IMTD’s utilizes its systems-based approach by recognizing that the transformation of deep-rooted conflicts cannot be left solely to governmental entities, but must be expanded to include non-governmental actors, civil society and other informal channels. By expanding the approach to peacemaking and peacebuilding outside of Track One, IMTD works to ensure a holistic, comprehensive approach to conflict transformation with a greater likelihood of long-term, sustainable peace.
NINE TRACKS IN THE MULTI-TRACK SYSTEM
Track 1 – Government, or Peacemaking through Diplomacy. This is the world of official diplomacy, policymaking, and peacebuilding as expressed through formal aspects of the governmental process.
Track 2 – Nongovernment/Professional, or Peacemaking through Conflict Resolution. This is the realm of professional nongovernmental action attempting to analyze, prevent, resolve, and manage international conflicts by non-state actors.
Track 3 – Business, or Peacemaking through Commerce. This is the field of business and its actual and potential effects on peacebuilding through the provision of economic opportunities, international friendship and understanding, informal channels of communication, and support for other peacemaking activities.
Track 4 – Private Citizen, or Peacemaking through Personal Involvement. This includes the various ways that individual citizens become involved in peace and development activities through citizen diplomacy, exchange programs, private voluntary organizations, nongovernmental organizations, and special-interest groups.
Track 5 – Research, Training, and Education, or peacemaking through Learning. This track includes three related worlds: research, as it is connected to university programs, think tanks, and special-interest research centers; training programs that seek to provide training in practitioner skills such as negotiation, mediation, conflict resolution, and third-party facilitation; and education, including kindergarten through PhD programs that cover various aspects of global or cross-cultural studies, peace and world order studies, and conflict analysis, management, and resolution.
Track 6 – Activism, or Peacemaking through Advocacy. This track covers the field of peace and environmental activism on such issues as disarmament, human rights, social and economic justice, and advocacy of special-interest groups regarding specific governmental policies.
Track 7 – Religion, or Peacemaking through Faith in action. This examines the beliefs and peace-oriented actions of spiritual and religious communities and such morality-based movements as pacifism, sanctuary, and nonviolence.
Track 8 – Funding, or Peacemaking through Providing Resources. This refers to the funding community-those foundations and individual philanthropists that provide the financial support for many of the activities undertaken by the other tracks.
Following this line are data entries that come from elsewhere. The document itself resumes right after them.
First-principles data

According to r²SCAN+U and HSE06, Ag2FeGaO4 in P-3m1 has a maximum polar LO phonon wavenumber of 682 cm^-1. According to r²SCAN, Ba2Hf7O16 in R-3 has a maximum polar LO phonon wavenumber of 709 cm^-1.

DFT results

1. FeTe<sub>2</sub> (space group P6<sub>3</sub>/mmc): SevenNet-0 (machine-learned potential) (remark: doubtful: it includes the strain energy of another functional's geometry) ΔE relative to Pnnm 146.1 meV atom⁻¹
2. CoTe<sub>2</sub> (space group P6<sub>3</sub>/mmc): DFT (r2SCAN) (remark: doubtful: it includes the strain energy of another functional's geometry) ΔE relative to Pnnm 123.7 meV atom⁻¹
3. PtGe<sub>2</sub> (space group I4/mmm): AM05 (remark: doubtful: it includes the strain energy of another functional's geometry) ΔE relative to Pnnm 362.1 meV atom⁻¹
4. InS (space group Pnma): WC (remark: doubtful: it includes the strain energy of another functional's geometry) ΔE relative to Pnnm 91.44 meV atom⁻¹
5. FeSb<sub>2</sub> (space group I4/mcm): DFT (LDA) (remark: not the ground state; doubtful: it includes the strain energy of another functional's geometry) ΔE relative to Pnnm 224.5 meV atom⁻¹
6. rutile-type CaBr2 (space group P42/mnm): LDA (VWN) (remark: doubtful: it includes the strain energy of another functional's geometry) ΔE relative to Pnnm 7.32 meV atom⁻¹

* Cu3PtPd4 (Pmma): DFT-r2SCAN reflectance at 450 nm 61 %, reflectance at 550 nm 65 %, reflectance at 633 nm 67 %, reflectance at 650 nm 68 %
* AgZnGa (I4mm): DFT-r2SCAN reflectance at 450 nm 72 %, reflectance at 550 nm 74 %, reflectance at 633 nm 74 %, reflectance at 650 nm 74 %
* NbCuSe2 (P6_3mc): DFT-r2SCAN reflectance at 450 nm 39 %, reflectance at 550 nm 40 %, reflectance at 633 nm 45 %, reflectance at 650 nm 45 %
* Mn3Fe5 (Cmmm): DFT-r2SCAN reflectance at 450 nm 53 %, reflectance at 550 nm 60 %, reflectance at 633 nm 59 %, reflectance at 650 nm 59 %
* Ag2Y2Sr (P4/mbm): DFT-r2SCAN reflectance at 450 nm 48 %, reflectance at 550 nm 58 %, reflectance at 633 nm 60 %, reflectance at 650 nm 62 %
* GaPt3Ca2Ge4 (P-4m2): DFT-r2SCAN reflectance at 450 nm 48 %, reflectance at 550 nm 49 %, reflectance at 633 nm 54 %, reflectance at 650 nm 56 %
* Mg2HfFeRh4 (P4/mmm): DFT-r2SCAN reflectance at 450 nm 55 %, reflectance at 550 nm 52 %, reflectance at 633 nm 54 %, reflectance at 650 nm 55 %
* Zn5Sr (P6/mmm): DFT-r2SCAN reflectance at 450 nm 67 %, reflectance at 550 nm 65 %, reflectance at 633 nm 61 %, reflectance at 650 nm 61 %
* ZnPd8La3 (R3m): DFT-r2SCAN reflectance at 450 nm 50 %, reflectance at 550 nm 50 %, reflectance at 633 nm 50 %, reflectance at 650 nm 51 %
* Ca3Zn2Al7 (R-3m): DFT-r2SCAN reflectance at 450 nm 64 %, reflectance at 550 nm 65 %, reflectance at 633 nm 65 %, reflectance at 650 nm 65 %
* Ga4Ni2La3 (C2/m): DFT-r2SCAN reflectance at 450 nm 51 %, reflectance at 550 nm 53 %, reflectance at 633 nm 55 %, reflectance at 650 nm 55 %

Track 9 – Communications and the Media, or Peacemaking through Information. This is the realm of the voice of the people: how public opinion gets shaped and expressed by the media-print, film, video, radio, electronic systems, the arts.
LOGO DESIGN
The multi-track diagram proudly serves as a logo for the Institute. It visually represents the ideas, beliefs and commitments of the organization. The eight points of the diagram stand for each track of diplomacy with the inner circle that represents public opinion and communication (ninth track) and ties all the tracks together, the way the power of communication helps integrate society. The diagram became a recognized and respected logo in the world of conflict resolution specialists and conflict management.
This material is taken from the introduction to the book, Multi-Track Diplomacy: A Systems Approach to Peace, by Dr. Louise Diamond and Ambassador John McDonald, Kumarian Press, 1996.